___ Selected excerpt

-
Notifications
You must be signed in to change notification settings - Fork 312
GraphChi Version0p2 Release
(January 21, 2013)
!GraphChi version 0.2 is the first major update to the !GraphChi software for disk-based computation on massive graphs. This upgrade brings two major changes: compressed data storage (shards) and support for dynamically sized edges.
We also thank for your interest on GraphChi so far: since the release in July 9th 2012, there has been over 8,000 unique visitors to the Google Code project page, at least 2,000 downloads of the source package, several blog posts and hundreds of tweets. GraphChi is a research project, and your feedback has helped us tremendously in our work.
!GraphChi processes graphs efficiently by dividing the graph into a number of shards, using a specific partitioning model (see IntroductionToGraphChi). Previously, each shard was stored as one big file. This works well if the size of the data remains constant, but if we want to introduce compression, we must handle the data in smaller chunks. For example, if the data in the beginning of the shard shrinks or expands, we would have needed to recreate the whole file on the disk, with huge performance penalty.
This update brings a major overhaul to the shards. Instead of storing them as big files, each shard is split into 4-megabyte blocks. Each block is now loaded and written separately, so we can compress and uncompress them on the fly. For compression, we use inflate/deflate algorithm from the zlib library. The level of compression depends on your algorithm: if you store floating point numbers, the level of compression is likely quite small, but for algorithms like label propagation (with integer labels), you might experience very good compression.
Compression should improve performance on hard drives, but on SSD the computation time needed for compression/decompression roughly matches the time saved in I/O. (Please let us know if you experience bad performance in some cases - we might want to add a switch to disable compression in such cases).
So far, !GraphChi has restricted the values stored in edges to be of fixed size. This release includes support for dynamically sized arrays (called "chivectors") in edges. This will allow implementation of such algorithms where the number of data points in edges varies over the course of the computation. For example, particle-based random walks.
The current implementation has some limitations, so let us know (on the email list: http://groups.google.com/group/graphchi-discuss) if these constraints prevent you from implementing your applications.
To learn about this feature, please consult this tutorial: DynamicEdgeData.
(Updated Jan 22, 2013): DynamicVertexData explains how to use dynamic vectors for the vertex values.

______

What the exercise asks: According to the GraphChi version 0.2 release notes above, what is the size of the blocks into which each shard is split?

___ Information supplied

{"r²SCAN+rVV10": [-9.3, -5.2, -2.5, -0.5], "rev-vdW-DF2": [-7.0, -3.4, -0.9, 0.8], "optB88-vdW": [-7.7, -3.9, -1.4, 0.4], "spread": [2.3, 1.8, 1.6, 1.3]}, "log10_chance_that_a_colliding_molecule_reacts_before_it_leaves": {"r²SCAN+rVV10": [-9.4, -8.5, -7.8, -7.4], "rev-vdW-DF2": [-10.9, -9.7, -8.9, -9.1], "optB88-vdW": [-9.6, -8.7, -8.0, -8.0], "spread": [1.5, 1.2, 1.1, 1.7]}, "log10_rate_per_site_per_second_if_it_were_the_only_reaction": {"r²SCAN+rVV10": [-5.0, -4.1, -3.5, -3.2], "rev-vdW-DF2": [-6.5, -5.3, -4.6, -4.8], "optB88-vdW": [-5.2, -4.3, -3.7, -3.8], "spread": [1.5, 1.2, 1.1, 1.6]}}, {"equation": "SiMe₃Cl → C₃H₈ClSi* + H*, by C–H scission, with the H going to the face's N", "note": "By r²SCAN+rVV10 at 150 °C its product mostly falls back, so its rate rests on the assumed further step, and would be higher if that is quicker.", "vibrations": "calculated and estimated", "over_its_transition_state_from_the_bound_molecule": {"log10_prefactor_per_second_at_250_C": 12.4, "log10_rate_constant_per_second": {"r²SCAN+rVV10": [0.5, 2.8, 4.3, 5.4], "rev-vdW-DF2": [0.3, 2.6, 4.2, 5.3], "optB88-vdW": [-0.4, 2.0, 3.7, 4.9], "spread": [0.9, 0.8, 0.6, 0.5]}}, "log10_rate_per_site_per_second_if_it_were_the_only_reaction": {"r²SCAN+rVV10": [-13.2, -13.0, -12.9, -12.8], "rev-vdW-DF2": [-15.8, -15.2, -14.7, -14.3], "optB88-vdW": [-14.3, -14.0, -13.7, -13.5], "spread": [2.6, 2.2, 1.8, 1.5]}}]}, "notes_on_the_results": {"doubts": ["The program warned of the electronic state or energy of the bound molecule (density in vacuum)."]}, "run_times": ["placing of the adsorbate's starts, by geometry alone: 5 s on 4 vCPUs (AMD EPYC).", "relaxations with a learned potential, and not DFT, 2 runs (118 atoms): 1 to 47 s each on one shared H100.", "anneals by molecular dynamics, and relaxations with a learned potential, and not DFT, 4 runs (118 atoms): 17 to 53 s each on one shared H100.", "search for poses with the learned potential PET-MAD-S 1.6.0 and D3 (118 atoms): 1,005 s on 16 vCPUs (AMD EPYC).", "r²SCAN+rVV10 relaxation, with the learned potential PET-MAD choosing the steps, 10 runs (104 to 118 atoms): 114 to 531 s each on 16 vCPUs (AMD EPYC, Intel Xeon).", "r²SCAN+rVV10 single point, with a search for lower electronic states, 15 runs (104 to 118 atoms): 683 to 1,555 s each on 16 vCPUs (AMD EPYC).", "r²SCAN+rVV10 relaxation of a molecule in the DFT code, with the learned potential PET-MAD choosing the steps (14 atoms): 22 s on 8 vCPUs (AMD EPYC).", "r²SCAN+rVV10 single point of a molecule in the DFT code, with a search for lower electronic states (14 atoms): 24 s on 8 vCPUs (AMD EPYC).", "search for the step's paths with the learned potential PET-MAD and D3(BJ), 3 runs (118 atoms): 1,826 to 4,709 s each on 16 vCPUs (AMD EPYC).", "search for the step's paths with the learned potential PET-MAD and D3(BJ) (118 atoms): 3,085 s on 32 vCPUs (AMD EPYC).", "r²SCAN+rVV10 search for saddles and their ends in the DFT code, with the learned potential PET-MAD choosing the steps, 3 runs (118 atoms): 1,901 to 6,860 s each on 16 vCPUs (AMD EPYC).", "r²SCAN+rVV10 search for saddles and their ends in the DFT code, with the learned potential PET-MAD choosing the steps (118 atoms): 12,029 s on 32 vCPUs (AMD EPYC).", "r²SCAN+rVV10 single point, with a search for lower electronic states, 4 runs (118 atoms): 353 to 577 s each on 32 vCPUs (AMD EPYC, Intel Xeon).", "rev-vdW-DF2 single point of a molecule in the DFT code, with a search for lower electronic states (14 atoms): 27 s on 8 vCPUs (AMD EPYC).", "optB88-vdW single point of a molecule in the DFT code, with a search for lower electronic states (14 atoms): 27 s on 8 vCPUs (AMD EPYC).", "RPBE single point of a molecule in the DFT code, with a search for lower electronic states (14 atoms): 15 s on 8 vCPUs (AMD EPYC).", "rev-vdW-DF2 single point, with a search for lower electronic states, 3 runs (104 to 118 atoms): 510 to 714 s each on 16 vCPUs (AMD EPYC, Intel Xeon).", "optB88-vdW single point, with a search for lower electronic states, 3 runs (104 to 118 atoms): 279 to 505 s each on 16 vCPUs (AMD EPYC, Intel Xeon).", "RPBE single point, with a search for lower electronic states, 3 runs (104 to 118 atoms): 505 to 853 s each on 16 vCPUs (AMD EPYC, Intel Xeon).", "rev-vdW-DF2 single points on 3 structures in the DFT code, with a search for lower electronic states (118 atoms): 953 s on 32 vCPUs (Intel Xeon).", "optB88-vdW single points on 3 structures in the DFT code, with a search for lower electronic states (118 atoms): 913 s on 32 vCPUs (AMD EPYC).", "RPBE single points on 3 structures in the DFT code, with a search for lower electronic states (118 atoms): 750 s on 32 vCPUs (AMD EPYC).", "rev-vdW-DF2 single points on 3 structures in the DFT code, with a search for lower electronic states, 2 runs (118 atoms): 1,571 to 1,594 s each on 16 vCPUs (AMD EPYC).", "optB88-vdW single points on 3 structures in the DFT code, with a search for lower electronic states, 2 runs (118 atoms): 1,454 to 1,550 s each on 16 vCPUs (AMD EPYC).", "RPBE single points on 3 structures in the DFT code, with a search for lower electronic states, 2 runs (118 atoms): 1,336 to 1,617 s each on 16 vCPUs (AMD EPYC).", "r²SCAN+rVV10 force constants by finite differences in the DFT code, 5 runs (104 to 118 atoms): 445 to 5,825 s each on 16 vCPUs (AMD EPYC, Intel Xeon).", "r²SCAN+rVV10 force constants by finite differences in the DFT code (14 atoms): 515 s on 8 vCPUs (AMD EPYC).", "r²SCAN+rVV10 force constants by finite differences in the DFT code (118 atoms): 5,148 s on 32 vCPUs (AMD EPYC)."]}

______

Answer box: 4 megabytes